Items are in most-recently-added-or-modified order.
PHP has become really popular, but there's really no such thing as a little language. I bet we'll see the same pattern with that that we've seen with Perl and Tcl --- the interpreter will start out small and fast, but then as people use it for more serious work, it'll start acquiring real control structures, real functions, more datatypes, ... until it'll just be another poorly-implemented lisp with studly libraries. That's basically what Tcl 8.0 is.
I don't know for sure, but I suspect that MHTML invented their own language too. If so, the same rules apply.
We should do it right, by taking the features of PHP and MHTML and giving them to Guile. Someone who does web application development should do this, so it'll get done right. I don't do that much web hacking myself, so I'd get the details all wrong.
Note that it's really easy to hack something up that works here and there. This project will only have a significant impact if it's an industrial-strength job.
See Olin Shivers' ``net.tar.gz''.
Ideally, of course, this would be combined with a Mesa widget for GTK+. :)
This is kind of stupid, but one thing you could use this for is an origami program. I'd like to be able to see the relationship between the folded and unfolded sheets. This is one of those things that's not worth coding in C, but would be fun to whip up in an interpreted language.
I have in mind something like this:
guile> (list 1 2 3) $1 => (1 2 3) guile> (cons 0 $1) $2 => (0 1 2 3) guile> (set-car! (cdr $2) 'yowza) $3 => yowza guile> $1 $4 => (yowza 2 3)
(Bengt Kleberg recommended the ``$1 => mumble'' syntax, on the grounds that it resembles the notation RnRS uses to show what an expression evaluates to. And indeed, $1 will evaluate to mumble.)
The current repl doesn't print the vale of expressions returning #<unspecified>, and it shouldn't assign such values to value history variables either.
It occurs to me that it might be convenient to actually have `find' accept a list of procedures: (find DIRECTORY PROC ...), and for each file found, apply each PROC successively, until one returns a false value. That way, you could do things like this:
(find "." (glob ".deps") directory? (lambda (d) ... now do something with the .deps directory d ...))I'm imagining `glob' to be a function that accepts a filename wildcard pattern and returns a predicate that likes filenames that match the wildcard.
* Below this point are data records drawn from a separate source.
TiAl₂ on InAlP₂ (110)
functional: ML-r2SCAN
interfacial energy per unit area (γ_int): 0.86 J/m^2

Ba₃La(CN₂)₂F₅ [Cm, No. 8], Ba interstitial migration, ion charge: 2, path: the easiest
functional: ML-HSE06 on a learned potential's paths
migration barrier: 0.86 eV

Mg3Ta2Al4Cr6Pd27 [P4/mmm]
functional: ML-r2SCAN
E_f: -0.50 eV atom⁻¹

NaScO₂ [R3̄m, No. 166], neutral point defect V_O, O-rich conditions
functional: ML-r2SCAN
formation energy E_f: 7.25 eV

Within ML-DFT (r2SCAN), Pt2AuZn [P4/mmm] is found to have a predicted band gap E_g of 0.00 eV.
Sr2Pt4Ge3Si [P-4m2] was studied in ML-DFT (r2SCAN), where its predicted band gap E_g equals 0.00 eV.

Maciej Stachowiak and others have suggested, as a convention, that any function which accepts a predicate as an argument, and applies that predicate to filenames, should also accept a string as that argument, and treat that string as a wildcard pattern. Thus, the code above would become:
(find "." ".deps" directory? (lambda (d) ...))Now we're starting to get friendly.
Would it be possible to write a function which walked data structures in the Scheme heap, and wrote out, directly from Scheme, a valid ELF shared library? Then you could load a module and spit it back out as a shared library. While walking the heap, we have all the information we need to emit the right relocs. The code is certainly machine- and ABI-dependent.
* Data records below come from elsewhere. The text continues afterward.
Properties predicted by machine learning

Q: What does ML-DFT-HSE06 give for a (20-1)-oriented surface of NiGeSeS2 (space group C2/m) (from the bulk band edges)?
A: The electron affinity (EA) is 4.54 eV.

Q: What does ML-DFT-HSE06 give for the (001) surface of SrZr(AsO4)2 (space group P-1) (from the bulk band edges)?
A: The electron affinity (EA) is 3.02 eV.

Q: What does ML-DFT-r2SCAN give for the (001) surface of BaMgS2 (space group I-42d) (from the bulk band edges)?
A: The electron affinity (EA) is 2.58 eV.

Q: What does ML-DFT-r2SCAN give for a (11-2)-oriented surface of Lu2Ta3InO12 (space group P2/c) (from the bulk band edges)?
A: The electron affinity (EA) is 3.28 eV.

Task: estimate the ML-DFT-HSE06 result for a (210)-oriented surface of cubic perovskite lead manganite (from the bulk band edges).
Answer: electron affinity (EA) 4.43 eV

Task: estimate the ML-r²SCAN+rVV10 result for a (010)-oriented surface of C8H24Sn6N7NiAs (space group P-1) (from the bulk band edges).
Answer: electron affinity (EA) 2.23 eV

Q: What does ML-DFT-HSE06 give for a (11-20)-oriented surface of CaMnF6 (space group R-3m) (from the bulk band edges)?
A: The electron affinity (EA) is 6.05 eV.

Q: What does ML-DFT-HSE06 give for a (110)-oriented surface of SrSi6N8 (space group Imm2) (from the bulk band edges)?
A: The electron affinity (EA) is 0.73 eV.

Does this have any advantage over the freezer? The freezer writes out initialized C data structures, which you can then compile into shared libraries; what's wrong with that? I guess the C compiler isn't involved, which is one more variable eliminated. But freezing is much more portable.
Bill Schottstaedt writes:
I've written a C library of basic audio functions (support for hardware, headers, data types, etc) called sndlib which is already tied into Guile in my sound editor. And a ton of sound-processing functions can be found in clm (a Common Lisp and C based Music V implementation).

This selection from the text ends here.